_What to produce:_
Set down, word for word, the stretch of lines from the one containing "Task: estimate the GGA-PBEsol" to the end of the records below.

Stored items
When Ti<sub>2</sub>NbMoN<sub>4</sub> (titanium niobium molybdenum nitride) (P3m1) (under uniaxial strain of +1% in the [1-100] direction) is calculated with TPSS, the mean density of states in a window of roughly ±0.2 eV centred on E<sub>F</sub> is 0.646 states/eV per atom.
When willemite-II Si3N4 (I-43d) (+1.5% uniaxial strain along [111]) is calculated with PW91, the theoretical direct gap E<sub>g</sub>,dir is 4.171 eV. As measured, unstrained Si3N4 (c (cubic), Fd-3m) has a band gap of 4.8 eV.
When Ni4SiGe3 (Pmn21) (+3% uniaxial strain along [001], other dimensions held) is calculated with LDA, the mean density of states in a window of roughly ±0.4 eV centred on E<sub>F</sub> is 0.318 states/eV per atom, the elastic strain energy is 7.343 meV/atom and the stress along the uniaxial loading direction (positive for tension) is 6.330 GPa.
We ran GW (G0W0@PBE) on AlNbO4 (P-4m2) and found that its theoretical direct gap E<sub>g</sub>,dir is 3.451 eV.
We ran PET-OMat-S (machine-learned potential) on FeB-type titanium monosilicide (Pnma) (under uniaxial strain of +1% in the [010] direction) and found that its elastic strain energy is 0.865 meV/atom and its stress along the uniaxial loading direction (positive for tension) is 1.933 GPa.
When a two-dimensional structure of MnCdCl<sub>4</sub> (manganese cadmium chloride) is calculated with HSE06, the net magnetization is 0.83 Bohr magnetons per atom.
We ran GGA-PBE on ordered In<sub>0.75</sub>Ga<sub>0.25</sub>P (Cm) (under biaxial strain of +1.5% in the (001) plane) and found that its theoretical direct gap E<sub>g</sub>,dir is 0.364 eV. As measured, In0.75Ga0.25P (P63mc) has a band gap of 1.6 eV (nanostructure, 10 K, photoluminescence assigned to band-to-band emission).
When CdGeNP (P3m1) is calculated with PET-MAD-S 1.6 (machine-learned potential), the mean atomic volume is 18.2 A^3/atom.
When LuEu2Ge3 (Fddd) is calculated with PBE+U, the mean atomic volume is 26.1 A^3/atom.
When In<sub>2</sub>GaAlSb<sub>4</sub> (indium gallium aluminum antimonide) (P3m1) (under biaxial strain of +2.4% in the (0001) plane) is calculated with GGA-PBEsol, the mean atomic volume is 32.8 A^3/atom.
We ran LDA on Ge<sub>4</sub>SSe<sub>2</sub>Te (Pm) (under uniaxial strain of -2.25% in the [010] direction) and found that its m<sub>h</sub>* (harmonic average over directions) is 0.319 mₑ.
When KAlTe<sub>2</sub> (potassium aluminum telluride) (I4/mcm) (under biaxial strain of +1% in the (001) plane) is calculated with BLYP+D3, the elastic strain energy is 1.031 meV/atom and the mean in-plane normal stress in the tension-positive convention is 0.452 GPa.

DFT results

Formula, Case, Theory, Remark, Core-electron binding energy shift ΔCEBE of O 1s from the O mean in the defect-free film [eV]
amorphous phase of InGaZnO4 (3 K/ps quench), "O atom (neighbours Ga at 1.86 Å (which has 4 O), Zn at 2.02 Å (4 O), Zn at 2.08 Å (4 O), Zn at 2.17 Å (4 O); 2.56 Å from the defect) at an O vacancy (charge +2; the missing O was bonded to 1 In and 2 Ga; nearest metals Ga at 2.4 Å, Zn at 2.7 Å, Ga at 2.7 Å, In at 2.8 Å and Zn at 2.8 Å)", r²SCAN ΔSCF, "not checked against measurements; a learned potential made the glass; without the cell's charged background, about 0.2 eV higher per unit of positive charge", 0.53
Q: What does r2SCAN give for Ge$_2$OF$_2$ (C2/m) (remark: doubtful: it includes the strain energy of another functional's geometry)?
A: The ΔE$_f$ is -1.83 eV/atom.

Q: What does optB88-vdW give for Fe$_3$VN (Pm-3m) (remark: doubtful: it includes the strain energy of another functional's geometry)?
A: The ΔE$_f$ is -0.21 eV/atom.

Q: What does MACE-MPA-0 (machine-learned potential) give for ZnMgS$_2$ (Cm)?
A: The ΔE$_f$ is -1.12 eV/atom.

Q: What does SevenNet-l3i5+D3(BJ) (machine-learned potential) give for zirconium tetrabromide (ZrBr$_4$) (P2/c)?
A: The ΔE$_f$ is -1.61 eV/atom.
As measured, ZrBr4 (Pa-3) has a formation enthalpy of -760.7 kJ/mol (single crystal, 298.15 K, solution calorimetry).

Q: What does PET-OMat-S (machine-learned potential) give for VNbCrN$_3$ (P-62c)?
A: The ΔE$_f$ is -0.84 eV/atom.

Task: estimate the PBEsol result for Sb3Ga2P5 (R3m).
Answer: ΔE$_f$ 0.07 eV/atom

Q: What does PBE give for FeCoNi (I4mm)?
A: The ΔE$_f$ is 0.00 eV/atom.

Task: estimate the SevenNet-l3i5 (machine-learned potential) result for Mg5ZnO6 (R3).
Answer: ΔE$_f$ -2.43 eV/atom

Q: What does SCAN give for TiRuS$_4$ (Cmmm) (remark: doubtful: it includes the strain energy of another functional's geometry)?
A: The ΔE$_f$ is -0.81 eV/atom.

Task: estimate the PBE+U result for Mn$_9$Cr$_3$Gd$_2$As$_7$ (P-6).
Answer: ΔE$_f$ -0.32 eV/atom

Task: estimate the optB88-vdW result for Si$_2$SeCTe$_5$ (P3m1).
Answer: ΔE$_f$ 0.54 eV/atom

Q: What does PET-MAD-S 1.6 (machine-learned potential) give for SnPbCsF$_5$ (Fmmm)?
A: The ΔE$_f$ is -2.57 eV/atom.

Q: What does PBEsol give for Th2Si (I4/mcm)?
A: The ΔE$_f$ is -0.55 eV/atom.

Task: estimate the PET-OMat-S (machine-learned potential) result for GaBi$_3$Br$_3$ (Pm-3m).
Answer: ΔE$_f$ -0.22 eV/atom

Q: What does PBE give for EuPbTe2 (R-3m)?
A: The ΔE$_f$ is -1.03 eV/atom.

Task: estimate the PBEsol result for Pd$_6$FeMn (Fm-3m).
Answer: ΔE$_f$ -0.14 eV/atom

According to r2SCAN meta-GGA, monoclinic MgV2S6 (space group C2/m, no. 12) has an avg. NN distance (S) of 2.175 Å.

At the HSE06 hybrid DFT level, triclinic CsKH2O2 (space group P1, no. 1) shows a calculated bandgap energy of 5.0 eV.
With rVV10, we obtain for HfZrPtSe6 (space group P3m1) (+1% biaxial strain in the (0001) plane) a lowest zone-center optical phonon frequency (negative if imaginary) of 20.55 cm^-1.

{"formula": "BaTiO3 (perovskite, 8 f.u.) with 1 Y-for-Ti and 1 Ta-for-Ti substitutions", "case": "lowest arrangement found, stress-free, space group Cm, pseudocubic axes a ≤ b ≤ c", "xc": "r2SCAN+rVV10", "remark": "not checked against measurements; the cell is polar, so this may be a frozen ferroelectric's response; includes local shifts around the defects", "P_ionic from formal oxidation states [μC/cm2]": 24.0}
{"formula": "anatase (TiO2)_8 containing 4 substitutional Hf at Ti positions", "case": "one quasi-random cell, stress-free, space group P21, the ideal anatase cell's axes a ≤ b", "xc": "LDA", "remark": "not checked against measurements; the cell is polar, so this may be a frozen ferroelectric's response; includes local shifts around the defects", "P_ionic from formal oxidation states [μC/cm2]": 1.5}
{"formula": "perovskite SrTiO3:Ca (4 Ca_Sr per 8 f.u.)", "case": "one quasi-random cell, (001) film at -2% biaxial strain, space group P42mc, pseudocubic axes a ≤ b", "xc": "PBEsol", "remark": "not checked against measurements; the perovskite cell's tilts and polarity may come from its cation order; for one orientation of the dopants; the cell is polar, so this may be a frozen ferroelectric's response; omits the quantum motion that keeps real SrTiO3 non-polar; includes local shifts around the defects", "P_ionic from formal oxidation states [μC/cm2]": 40.8}
{"formula": "rutile-structured TiO2 with 2 aluminum substituted for titanium and 1 missing oxygen atom per 16 formula units", "case": "lowest arrangement found, (101) film clamped to the lattice of MoO2, space group P1, the ideal rutile cell's axes", "xc": "LDA", "remark": "not checked against measurements; the rutile cell can't hold a distortion that may lower it; for one orientation of the dopants; the cell is polar, so this may be a frozen ferroelectric's response; undoped rutile TiO2 comes out much too soft; includes local shifts around the defects", "P_ionic from formal oxidation states [μC/cm2]": 9.0}
{"formula": "TiO2 (rutile phase, 8-f.u. supercell, 1 O replaced with S)", "case": "stress-free, space group Cm, the ideal rutile cell's axes a ≤ b", "xc": "r2SCAN+rVV10", "remark": "not checked against measurements; the cell is polar, so this may be a frozen ferroelectric's response; undoped rutile TiO2 comes out much too soft; includes local shifts around the defects", "P_ionic from formal oxidation states [μC/cm2]": 28.7}
{"formula": "(001)-stacked superlattice of perovskite-structured SrTiO3 and SrZrO3", "case": "1 and 1 cation planes in turn, stress-free, space group Pc, pseudocubic axes a ≤ b", "xc": "LDA", "remark": "not checked against measurements; the cell is polar, so this may be a frozen ferroelectric's response; its symmetry isn't settled; omits the quantum motion that keeps real SrTiO3 non-polar", "P_ionic from formal oxidation states [μC/cm2]": 13.7}
{"formula": "TiO2 (rutile phase, 8-f.u. supercell, 5 Ti replaced with Hf)", "case": "one quasi-random cell, stress-free, space group Imm2, the ideal rutile cell's axes a ≤ b", "xc": "PBEsol", "remark": "not checked against measurements; the cell is polar, so this may be a frozen ferroelectric's response; undoped rutile TiO2 comes out much too soft; includes local shifts around the defects", "P_ionic from formal oxidation states [μC/cm2]": 10.4}
{"formula": "(110)-oriented TiO2/ZrO2 superlattice in the rutile structure", "case": "3 and 1 cation planes in turn, stress-free, space group Pm, the ideal rutile cell's axes a ≤ b", "xc": "PBEsol", "remark": "not checked against measurements; the rutile cell can't hold a distortion that may lower it; functionals give different space groups; the cell is polar, so this may be a frozen ferroelectric's response; undoped rutile TiO2 comes out much too soft", "P_ionic from formal oxidation states [μC/cm2]": 8.3}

- the reaction SiIOCH(CH3)2* → SiOCH(CH3)2* + I* on Si-terminated C54-TiSi2(111): harmonic transition-state theory on rev-vdW-DF2 (remark: this method missed its lab check on barriers; no saddle, as the path falls straight to the products) log10 of the forward rate constant in s⁻¹ (200 °C) 9.3, log10 of the forward rate constant in s⁻¹ (300 °C) 9.9, log10 of the forward rate constant in s⁻¹ (400 °C) 10.3, log10 of the backward rate constant in s⁻¹ (300 °C, per site at unit coverages) 9.8
- the reaction NH3* → NH2* + H* on Ru(10-15) precovered with 5.9 C2H5 per nm², 1.35 nm² cell: harmonic transition-state theory on optB88-vdW//rev-vdW-DF2 (remark: the same calculation in rev-vdW-DF2 missed its lab check on clean surfaces' barriers; the layer has a lower arrangement that the search missed; the layer rearranges into a higher form than its reference, and a lower one may exist; the search may have missed a lower arrangement of the layer) log10 of the forward rate constant in s⁻¹ (200 °C) 4.1, log10 of the forward rate constant in s⁻¹ (300 °C) 5.6, log10 of the forward rate constant in s⁻¹ (400 °C) 6.7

Calculated properties

We ran r²SCAN on cubic Co2AlGe (Fm-3m) and found that its volume is 12 Å³ per atom.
DFT results

At the r2SCAN+rVV10//rev-vdW-DF2 level, RuH₂(PF₃)_ads on ruthenium (0001) (remark: the same calculation in rev-vdW-DF2 missed its lab check) shows an E_f (vs. Ru(s), HF(g), PH₃(g), H₂(g)) of -2.86 eV.

At the r2SCAN+rVV10//rev-vdW-DF2 level, BF₂_ads on molybdenum (111) (remark: the same calculation in rev-vdW-DF2 missed its lab check) shows a formation energy w.r.t. HF(g) + BH₃(g) + H₂(g) of -3.97 eV.

According to RPBE//rev-vdW-DF2, CHCCHCHCHC_ads on rhodium (211) (remark: the same calculation in rev-vdW-DF2 missed its lab check) has a reaction energy of formation from gaseous CH₄ and gaseous H₂ of 7.32 eV.

At the HISS level, interstitial F in non-crystalline InGaZnO₄ (at a site where it rests at charge -1 as a fluoride ion, with F bonded to Zn at 1.98 Å, In at 2.23 Å, Zn at 2.36 Å, Zn at 2.39 Å, Fermi level at the conduction band minimum, against ½F2) (remark: a learned potential made the glass; not checked against measurements; one site in one model; includes a lasting rearrangement of the glass) shows an E^f (q = -1) of -4.00 eV.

DFT results

Task: estimate the GGA-PBEsol result for MoTiC₂ in R3̄m.
Answer: theoretical band gap 0.00 eV

Task: estimate the evGW0 result for KBiO2 in C2/c.
Answer: theoretical band gap 3.60 eV

Q: What does r²SCAN give for OsAs₂Se in P2₁/c?
A: The net moment is 0.00 μB/atom.

Q: What does HSE give for Ti₃Zn₄O₁₀ in C2/c?
A: The theoretical least direct gap is 4.02 eV, the density is 5.01 g/cm³ and the energy above competing phases is 24 meV/atom.

Task: estimate the r²SCAN+rVV10 result for Sr3TeSe2 in P-3m1.
Answer: energy of formation -2.26 eV/atom

Task: estimate the r²SCAN+rVV10 result for the (112) surface of K2Ba6Ge4Te5 in C2.
Answer: surface energy 0.44 J/m2

Q: What does r²SCAN give for LaPd7 in P63/mmc?
A: The volume is 16.6 Å³/atom.

Q: What does r²SCAN give for Al₄Rh₅Mo₃₁ in P4/mmm (element: Rh)?
A: The surface energy of the lowest termination of the easiest face is 2.55 J/m², the work function of the lowest termination of the easiest face is 3.66 eV and the share of Rh in the easiest face as seen from above is 52 %.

_Answer to this problem:_
Task: estimate the GGA-PBEsol result for MoTiC₂ in R3̄m.
Answer: theoretical band gap 0.00 eV

Task: estimate the evGW0 result for KBiO2 in C2/c.
Answer: theoretical band gap 3.60 eV

Q: What does r²SCAN give for OsAs₂Se in P2₁/c?
A: The net moment is 0.00 μB/atom.

Q: What does HSE give for Ti₃Zn₄O₁₀ in C2/c?
A: The theoretical least direct gap is 4.02 eV, the density is 5.01 g/cm³ and the energy above competing phases is 24 meV/atom.

Task: estimate the r²SCAN+rVV10 result for Sr3TeSe2 in P-3m1.
Answer: energy of formation -2.26 eV/atom

Task: estimate the r²SCAN+rVV10 result for the (112) surface of K2Ba6Ge4Te5 in C2.
Answer: surface energy 0.44 J/m2

Q: What does r²SCAN give for LaPd7 in P63/mmc?
A: The volume is 16.6 Å³/atom.

Q: What does r²SCAN give for Al₄Rh₅Mo₃₁ in P4/mmm (element: Rh)?
A: The surface energy of the lowest termination of the easiest face is 2.55 J/m², the work function of the lowest termination of the easiest face is 3.66 eV and the share of Rh in the easiest face as seen from above is 52 %.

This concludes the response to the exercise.